I come from Bedfordshire, it’s a small county that a lot of people can’t place on a map. Most people don’t know what happen’s here. And most people don’t notice when they pass through it on the M1 or the A1. Nether the less I am proud to come from this fine county which gave the world Luton style vans, the first workable tractor, modern methods for the manufacture of straw hats, A Pilgrim’s Progress, Victoria Pendleton, Ronnie Barker and Carol Vorderman, to name but a few.
The problem with living here is that no one dives a damn. Those who have always lived here, like myself, are fed up with all our natural landscape being ripped up and turned into landfill for London, and those that have moved here do so because they can get the train into London easily, but don’t have the bothers of actually living in London. Slowly and surely all of the local traditions are dying out and people are forgetting the ways things were. There aren’t even the nutter’s setting up museums of local history.
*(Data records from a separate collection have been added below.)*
NiCoLaAs2 in Cmme, gallium atom occupying an arsenic lattice site (4-fold site), 1 in 12 | HSE | density of states within about 0.4 eV of the Fermi level: 0.393 states/eV per atom
AuBa2Si in R3m, (11-20) surface plane, 4.4 Å film | r²SCAN | surface energy: 0.54 J/m2
chalcopyrite zinc silicon arsenide, germanium atom occupying a zinc lattice site, 1 in 10 | HSE | theoretical widest gap near the Fermi level: 0.959 eV | theoretical gap between filled and empty levels: 0.439 eV; vs expt.: undoped ZnSiAs2 (chalcopyrite, I-42d): band gap = 1.7 eV (298 K)
Ir3Si2 in P-3m1 | PET-OMat-S (machine-learned potential) | lowest optical phonon at the zone centre (negative if imaginary): 136.5 cm⁻¹
Al2PAs in P-6m2 | PET-OMAD-S (machine-learned potential) | lowest optical phonon at the zone centre (negative if imaginary): 177.5 cm⁻¹
antiperovskite tetramanganese nitride in Pm-3m | PET-OMat-S (machine-learned potential) | volume: 10.5 Å³/atom; vs expt.: volume = 11.57 Å³/atom (diffraction)
Ca4N2BrI in R-3m, (11-20) surface plane, 9.3 Å film | rev-vdW-DF2 | ionization energy: 3.70 eV
Ni5Sb2 in P-1, tin atom occupying an antimony lattice site (10-fold site), 1 in 8 | r²SCAN | lattice constant a: 5.392 Å | lattice constant b: 6.080 Å | lattice constant c: 6.959 Å | mean distance from the doped site to its 10 nearest neighbours: 2.608 Å | change in volume per atom: -0.093 %
InAu in P21/m, neutral gold-on-indium antisite, 24-atom cell | GGA-PBEsol (remark: doubtful: it relaxed to a cell whose proportions differ from the given one's by over 8%) | density of states within about 0.4 eV of the Fermi level: 0.322 states/eV per atom
AlCo2Ta in Fm-3m, ruthenium atom occupying a cobalt lattice site, 1 in 16 | r²SCAN | density of states within about 0.4 eV of the Fermi level: 0.217 states/eV per atom | spin polarisation near the Fermi level: 97.10 % | net spin moment of the cell: 15 μB | largest spin moment on one atom: 1.244 μB
Sc4Co in I4/m | PET-OMat-S (machine-learned potential) | energy of formation: -0.14 eV/atom
21R-silicon carbide, nitrogen atom occupying a carbon lattice site (site 3 of 7), 4.76% N | r²SCAN | theoretical widest gap near the Fermi level: 2.033 eV | theoretical gap between filled and empty levels: 0.000 eV; vs expt.: undoped SiC (21R, R3m): band gap = 2.86 eV (exciton energy gap, at 4.2 or 6 K)
zirconium monochloride (ZrCl), atomically thin sheet | r²SCAN | work function: 4.49 eV
BiIrTe in P213, (001) surface plane, 9.8 Å film | HSE | ionization energy: 4.84 eV
Y3PtGa3Sn2 in P31m, neutral C interstitial, 27-atom cell | MS-PBEl | density of states within about 0.4 eV of the Fermi level: 0.407 states/eV per atom
SnZrScC in P-6m2, nitrogen atom occupying a carbon lattice site, 1 in 8 | rMS-RPBEl | density of states within about 0.4 eV of the Fermi level: 0.335 states/eV per atom
AgKF6 in R-3m, (11-20) surface plane, 11.5 Å film | HSEsol | ionization energy: 11.40 eV
thallium tin trichloride (TlSnCl3) in R-3, neutral thallium-on-tin antisite, 30-atom cell | MS-PBEl | theoretical widest gap near the Fermi level: 1.464 eV | theoretical gap between filled and empty levels: 0.187 eV
ytterbium(II) bromide (YbBr2) in Pnnm, (010) surface plane, 6.8 Å film | TASK (remark: 4f levels left out) | ionization energy: 7.88 eV
Sn3CdSe4 in R-3m | GGA-PBEsol (remark: without LO-TO splitting) | top optical phonon: 160 cm-1
trichromium silicide (Cr3Si) in Pm-3n, antimony atom occupying a chromium lattice site, 1 in 24 | r²SCAN | density of states within about 0.4 eV of the Fermi level: 0.702 states/eV per atom
ZrTe2 in Cmc21 | HLE17 (remark: doubtful) | density of states within about 0.4 eV of the Fermi level: 0.278 states/eV per atom
Zn2OS in I-42d, (110) surface plane, 3.5 Å film | HSE | theoretical smallest direct gap: 4.013 eV
ZrIr2Pt in P4/mmm, neutral Pt vacancy, 32-atom cell | r²SCAN | density of states within about 0.4 eV of the Fermi level: 0.581 states/eV per atom
La2MoO6 in P21/c, Nb substituting for Mo, 1 in 4 | r2SCAN-L | net spin moment of the cell: 1 μB | largest spin moment on one atom: 0.215 μB
GeSi7 in R-3m, arsenic atom occupying a silicon lattice site (next to 6 Si), 1 in 28 | r²SCAN | lattice constant a: 4.900 Å | lattice constant c: 25.04 Å | mean distance from the doped site to its 6 nearest neighbours: 2.542 Å | change in volume per atom: 0.637 %
Sc2Ir3Zn in P-3m1 | HSE | theoretical band gap: 0.00 eV
V4MoIr5 in P4/mmm, (110) surface, 3.9 Å film | GGA-PBEsol | surface energy: 3.27 J/m2
rhombohedral polonium, neutral vacancy, 32-atom cell | r²SCAN | density of states within about 0.4 eV of the Fermi level: 0.558 states/eV per atom
Ni4Ti3 in R-3, lutetium atom occupying a titanium lattice site, 1 in 12 | SOGGA (remark: doubtful: it includes the strain energy of another functional's geometry) | substitution energy: 0.36 eV
BeSr2P2 in Cmc21, (100) surface plane, 5.9 Å film | HSE | ionization energy: 4.15 eV
ZnCo2Y2 in P4/mbm, neutral yttrium-on-zinc antisite, 30-atom cell | vdW-DF-C09 | density of states within about 0.4 eV of the Fermi level: 0.924 states/eV per atom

A while age I decided to look into it all, local history and the like. I discovered that we had our own regional dish, and one chain of bakeries still makes a version of it. A few Google’s here and there and I think I got my own idea of how to make a Bedfordshire Clanger. Today I decided I was going to make one and had to go to the supermarket to get some bits and bobs. While I was in Tesco I noticed a bottle of beer which I had been meaning to try for ages and never got round to. It seemed like the perfect time to try a beer from a Bedfordshire brewery. Ladies and Gentlemen… Shambles Bitter from The Potton Brewery Co.
Pour and colour:
Light amber in colour. White head, short. quickly faded to nothing
Aroma:
Light, yeasty from the bottle. Poured, it reminded me of the chilli beer I had before new years, there was a bite and a sweetness, in the aroma which both chilli beers and Shambles have in common.
Taste:
Some green vegetable bitterness. Quite dry. Yeasty taste. Biscuit malt flavours.
Mouth feel:
Light, effervescent. Small bubbles but lots of them.
After-taste:
Citric and dry. A very drying alkaline feeling in the back of the throat sand tongue, think milk of magnesia without the milk?!
Final Verdict:
8 / 10
Light and refreshing with a good bite. I love this beer. I am going to be buying this a lot more. Why have I not tried this before now. Absolutely fab.
And my clanger?… Without a doubt the nicest thing I have ever made myself.